● **Problem requirements**: What you write should be an exact copy of the material, from its first line through the line containing "the 4 shortest".

● **Study material**:
{"compound": "(0001)-oriented hcp Pb surface", "space_group": "P6_3/mmc, No. 194", "system": "film thickness 11.9 Å", "method": "PBEsol", "average DOS within approximately ±0.2 eV of the Fermi level [states/eV per atom]": 0.512}
{"compound": "tetragonal ordered In0.5Al0.5Sb", "space_group": "P-4m2, No. 115", "system": "Ge_Sb, substituted fraction x = 1/16", "method": "PBEsol", "a-axis lattice constant [angstrom]": 4.438, "unit cell dimension c [angstrom]": 6.366, "average of the 4 shortest interatomic distances from the doping site [angstrom]": 2.551, "atomic volume change ΔΩ/Ω_0 [%]": -1.370}
{"compound": "Ti2HfCN2", "space_group": "P3m1", "system": "Zr substituting for Hf, 1 in 4", "method": "PBE", "a-axis lattice constant [angstrom]": 3.115, "unit cell dimension c [angstrom]": 7.571, "average of the 6 shortest interatomic distances from the doping site [angstrom]": 2.269, "atomic volume change ΔΩ/Ω_0 [%]": 0.327}
{"compound": "(001)-oriented β-GaAlO3 surface", "system": "film thickness 22.2 Å", "method": "PBE", "ionization potential (IP) [eV]": 6.8}
{"compound": "monoclinic Al3InBP5", "space_group": "Cm, No. 8", "method": "PBE", "remark": "doubtful: the cell and its end members may not have kept one structure", "ΔE_mix vs. Cm In4BP5 and Cm Al4BP5 [meV per atom]": 6.318}
{"compound": "Cd6S3Te2Se", "space_group": "P31m", "method": "Stillinger-Weber (force field)", "G_H [GPa]": 29.37, "Hill-averaged Young's modulus [GPa]": 74.20, "highest phonon frequency at q = 0 for the cell used in the calculation [cm^-1]": 352.6, "ΔE_mix vs. P3m1 Cd2SSe and P3m1 Cd2STe [meV per atom]": -0.218, "isotropic Poisson ratio (VRH)": 0.263, "polycrystalline longitudinal sound velocity [km s⁻¹]": 4.099}
{"compound": "PtNiSi2", "space_group": "Pmc21", "system": "Cu substituting for Ni (next to 2 Ni, 2 Pt and 6 Si), 25% Cu", "method": "PBE", "average DOS within approximately ±0.4 eV of the Fermi level [states/eV per atom]": 0.318}
{"compound": "monoclinic Na9Sb2P", "space_group": "C2/m, No. 12", "system": "Ge_Sb, substituted fraction x = 1/4", "method": "PBEsol", "remark": "doubtful: the moment doesn't fit the electron count, so bands are partly filled on this k-mesh", "total magnetic moment per cell [μB]": 0.777, "highest spin magnetic moment among all atomic sites [μB]": 0.159}
{"compound": "(110)-oriented elpasolite Rb2NaCoF6 surface", "system": "film thickness 6.1 Å", "method": "r2SCAN", "conduction band minimum below the vacuum level [eV]": 5.2}
{"compound": "(100)-oriented tetragonal Pd3Ag surface", "space_group": "I4/mmm, No. 139", "system": "film thickness 3.9 Å", "method": "PBE", "average DOS within approximately ±0.2 eV of the Fermi level [states/eV per atom]": 1.376}
{"compound": "(11-20)-oriented rhombohedral ordered In0.6Ga0.4P0.4As0.6 surface", "space_group": "R3m, No. 160", "system": "film thickness 8.3 Å", "method": "PBEsol", "surface energy γ [J/m²]": 0.6}
{"compound": "tetragonal ordered Hf0.5Zr0.5O2", "space_group": "I-4m2, No. 119", "method": "PBE", "remark": "doubtful: it includes the strain energy of another functional's geometry", "formation enthalpy [eV atom⁻¹]": -3.5}
{"compound": "(010)-oriented orthorhombic YF3 surface", "space_group": "Pnma, No. 62", "system": "film thickness 10.4 Å", "method": "PBE", "mean NN distance [angstrom]": 2.226, "extent of the slab's atomic coordinates along the surface normal [angstrom]": 9.413, "minimum interatomic distance [angstrom]": 2.180}
{"compound": "(010)-oriented monoclinic AgCuO2 surface", "space_group": "C2/m, No. 12", "system": "film thickness 7.1 Å", "method": "LDA", "average DOS within approximately ±0.2 eV of the Fermi level [states/eV per atom]": 0.704}
{"compound": "trigonal ordered In0.5Ga0.5P0.5As0.5", "space_group": "P3m1, No. 156", "system": "neutral Vac_In (next to 4 As), 36-atom supercell", "method": "PBE", "remark": "doubtful", "total magnetic moment per cell [μB]": 0.008, "highest spin magnetic moment among all atomic sites [μB]": 0.001}
{"compound": "tetragonal Fe2As", "space_group": "P4/nmm, No. 129", "method": "PBEsol", "cell volume per atom [A^3/atom]": 12, "lab value": "volume 13.10 Å³/atom (diffraction)"}
{"compound": "ordered Al0.5In0.25Ga0.25Se", "system": "neutral Vac_Al (next to 1 In and 3 Se) in a sheet, supercell size: 32 atoms, reference: pure elements", "method": "PBE", "energy of formation [eV]": 2.4}
{"compound": "(010)-oriented monoclinic Ni3Al2Sb2 surface", "space_group": "Cm, No. 8", "system": "film thickness 7.9 Å", "method": "PET-OMat-S (machine-learned potential)", "surface energy γ [J/m²]": 1.1}
{"compound": "monoclinic YCl3", "space_group": "C2/m, No. 12", "system": "two-dimensional (2D) nanosheet, 2L", "method": "r2SCAN+D3(BJ)", "calculated bandgap [eV]": 5.4}
{"compound": "rhombohedral Sb2Se2Te", "space_group": "R-3m, No. 166", "system": "Mg_Sb, doped with 25% magnesium", "method": "PBE+D3(BJ)", "a-axis lattice constant [angstrom]": 4.067, "unit cell dimension c [angstrom]": 27.85, "average of the 6 shortest interatomic distances from the doping site [angstrom]": 2.861, "atomic volume change ΔΩ/Ω_0 [%]": -4.527}
{"compound": "osbornite (TiN)", "method": "r2SCAN", "formation enthalpy [eV atom⁻¹]": -2.0, "lab value": "formation enthalpy -337.9 kJ/mol (fcc metal lattice, 298 K)"}
{"compound": "(001)-oriented B1 RbCl surface", "system": "film thickness 16.3 Å", "method": "r2SCAN+D3(BJ)", "remark": "doubtful: it includes the strain energy of another functional's geometry", "surface energy γ [J/m²]": 0.2}
{"compound": "monoclinic ordered AgAsS1.5Te0.5Se", "space_group": "Cm, No. 8", "method": "PBE", "cell volume per atom [A^3/atom]": 28}
{"compound": "(11-20)-oriented rhombohedral Cd2NF surface", "space_group": "R-3m, No. 166", "system": "film thickness 5.2 Å", "method": "AM05", "surface energy γ [J/m²]": 1.2}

● **Exercise output**:
{"compound": "(0001)-oriented hcp Pb surface", "space_group": "P6_3/mmc, No. 194", "system": "film thickness 11.9 Å", "method": "PBEsol", "average DOS within approximately ±0.2 eV of the Fermi level [states/eV per atom]": 0.512}
{"compound": "tetragonal ordered In0.5Al0.5Sb", "space_group": "P-4m2, No. 115", "system": "Ge_Sb, substituted fraction x = 1/16", "method": "PBEsol", "a-axis lattice constant [angstrom]": 4.438, "unit cell dimension c [angstrom]": 6.366, "average of the 4 shortest interatomic distances from the doping site [angstrom]": 2.551, "atomic volume change ΔΩ/Ω_0 [%]": -1.370}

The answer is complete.